Pre-emptive strikes avert a hoo-ha

十二月 15, 1995

Lord Nolan must have felt a sense of relief when his committee on standards in public life opened its study of universities and colleges last month. After the hoo-ha that followed the committee's call for disclosure of MPs' outside earnings, a probe into the workings of academe was hardly a daunting prospect.

The media went through the motions on the first day. National press photographers did their best to imbue committee members with a sense of urgency and occasion, as they jostled to wring an interesting shot out of unpromising material. But it was no use. The hearings seemed to have reached an unsensational conclusion even before they started.

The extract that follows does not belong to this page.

["O", 0.2165, 0.4873, 0.5433], ["Si", 0.222, 0.8019, 0.5897], ["O", 0.7032, 0.8157, 0.3036], ["O", 0.3692, 0.0998, 0.5018], ["O", 0.2678, 0.2675, 0.4932], ["Si", 0.1077, 0.4072, 0.4033], ["O", 0.4644, 0.5481, 0.5331], ["O", 0.6226, 0.9943, 0.6921], ["O", 0.8663, 0.4466, 0.3823], ["O", 0.0301, 0.5129, 0.3037], ["O", 0.7788, 0.5619, 0.3193], ["O", 0.9981, 0.086, 0.8132], ["O", 0.522, 0.9829, 0.6025], ["O", 0.7325, 0.1325, 0.5407], ["O", 0.2838, 0.7176, 0.8708], ["O", 0.9389, 0.515, 0.8457], ["O", 0.3552, 0.1448, 0.6869], ["O", 0.1891, 0.0929, 0.568], ["O", 0.7302, 0.7804, 0.467], ["O", 0.5915, 0.3273, 0.2663], ["O", 0.1708, 0.2963, 0.7399], ["O", 0.6553, 0.5979, 0.2449], ["O", 0.0192, 0.2399, 0.5816], ["O", 0.1306, 0.5098, 0.7837], ["Hf", 0.3467, 0.7791, 0.4051], ["Si", 0.652, 0.6103, 0.4577], ["O", 0.5557, 0.5647, 0.6165], ["O", 0.8958, 0.8445, 0.5494], ["Si", 0.99, 0.5797, 0.6965], ["O", 0.461, 0.9484, 0.4512], ["O", 0.5906, 0.8634, 0.7774], ["O", 0.4526, 0.3156, 0.5635], ["O", 0.4303, 0.4576, 0.7068], ["Si", 0.3193, 0.1948, 0.5327], ["O", 0.4049, 0.9477, 0.7284], ["O", 0.8382, 0.9885, 0.7244], ["Si", 0.0504, 0.9735, 0.8044], ["Hf", 0.4034, 0.697, 0.5446], ["O", 0.2431, 0.4307, 0.649], ["O", 0.6333, 0.6184, 0.8093], ["Si", 0.6577, 0.9947, 0.5755], ["O", 0.6705, 0.7033, 0.7005], ["O", 0.9362, 0.431, 0.5494], ["O", 0.9016, 0.2148, 0.6863], ["O", 0.2194, 0.7099, 0.2508], ["O", 0.0852, 0.3694, 0.8767], ["Hf", 0.9956, 0.0356, 0.5859], ["Si", 0.9124, 0.3824, 0.335], ["O", 0.3692, 0.5406, 0.7881], ["Si", 0.3451, 0.8421, 0.2803], ["O", 0.3997, 0.9987, 0.2616], ["Si", 0.7444, 0.7689, 0.2503], ["Hf", 0.401, 0.5322, 0.3554], ["Hf", 0.9673, 0.1886, 0.7581], ["O", 0.6771, 0.5462, 0.5121], ["O", 0.5098, 0.4647, 0.3245], ["O", 0.3096, 0.8311, 0.3402],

The problem with this stage of Lord Nolan's review, which is looking at the governance of grant-maintained schools, housing associations and training and enterprise councils, as well as universities and colleges, is that everyone saw it coming - including vice chancellors and principals.

Submissions made to the committee before the hearings from the Committee of University Chairmen, the Committee of Vice Chancellors and Principals, the Association for Colleges and the Colleges Employers Forum, all seemed to convey the message: "We've got you covered." Though that might have seemed all too smug, they had a point. The publication of codes and guides for university and college governors has sprung up as a mini-industry. Monitoring of the financial and academic activities of institutions is now so intensive that members of Lord Nolan's team were asking by the second week of inquiry whether there was too much of it, rather than too little.

The first witness, Sir Geoffrey Holland, Exeter University vice chancellor and former permanent secretary at the Employment Department and the Department for Education, was quick to warn against the introduction of still more layers of audit, assessment and "detailed mechanisms" designed to safeguard taxpayers' money.

Sir Geoffrey, regarded as one of the key witnesses on further and higher education, was quite adamant about this. Even when Lord Nolan and his colleagues sought to prise out weaknesses in the system by making frequent references to the highly publicised problems at Huddersfield and Portsmouth universities, Sir Geoffrey made it clear he felt such incidents were not only rare, but also unlikely to recur. He pointed out that in the case of Huddersfield the sector had responded promptly so that "the path to the secretary of state's desk was very fast indeed". The universities' answer to the Huddersfield incident, the Committee of University Chairmen's code on governance, seems to cover most of Nolan's concerns about accountability, though it is not enforceable. The good timing of the CUC in publishing its code made it hard to argue that another Huddersfield was about to happen.

The evidence given by Sir Geoffrey characterised much of what was to follow from university and college employers' representatives and funding council chiefs. Though in all this there was unavoidably an element of "they would say that, wouldn't they?" (how many vice chancellors would be prepared to stand up and say "yes, we are running a corrupt system"?), the best efforts of Lord Nolan and his crew failed to unearth any serious signs of maladministration or complacency.

Contributions from the lecturers' unions were predictably more critical. But even these were unable to produce anything to warrant the time being devoted to them. The Association of University Teachers and Natfhe, the university and college lecturers' union, called for "gagging" clauses in staff contracts to be outlawed. But they appeared to be pushing at an imaginary door, with employers' bodies calling for the same. They tried suggesting that governing bodies needed to be made more representative, with staff and student members playing a fuller role - only to find employers echoing their plea. The unions could not agree on whether "new" universities ought to be made to adopt "old" university-style charter arrangements to ensure openness and accountability. What they did agree on amounted to some useful but basically uncontroversial proposals, such as writing ethical standards into institutions' mission statements - unlikely to raise objections from any quarter.

So far, so good, Lord Nolan might have thought. Yet at times he and his committee members must also have wondered: "So what are we doing here?" As the evidence unfurled, the impression grew that the study had already made its mark on further and higher education. Its principles had been institutionalised, even to the point of being described by one witness as "Nolanness". Lord Nolan was quickly discovering how thorough universities and colleges were prepared to be in order to protect themselves from outside interference. He may have concluded from this that the level of autonomy and academic freedom enjoyed by institutions is more likely to encourage public accountability than erode it. To vice chancellors and principals at least, such a conclusion would be the biggest relief of all.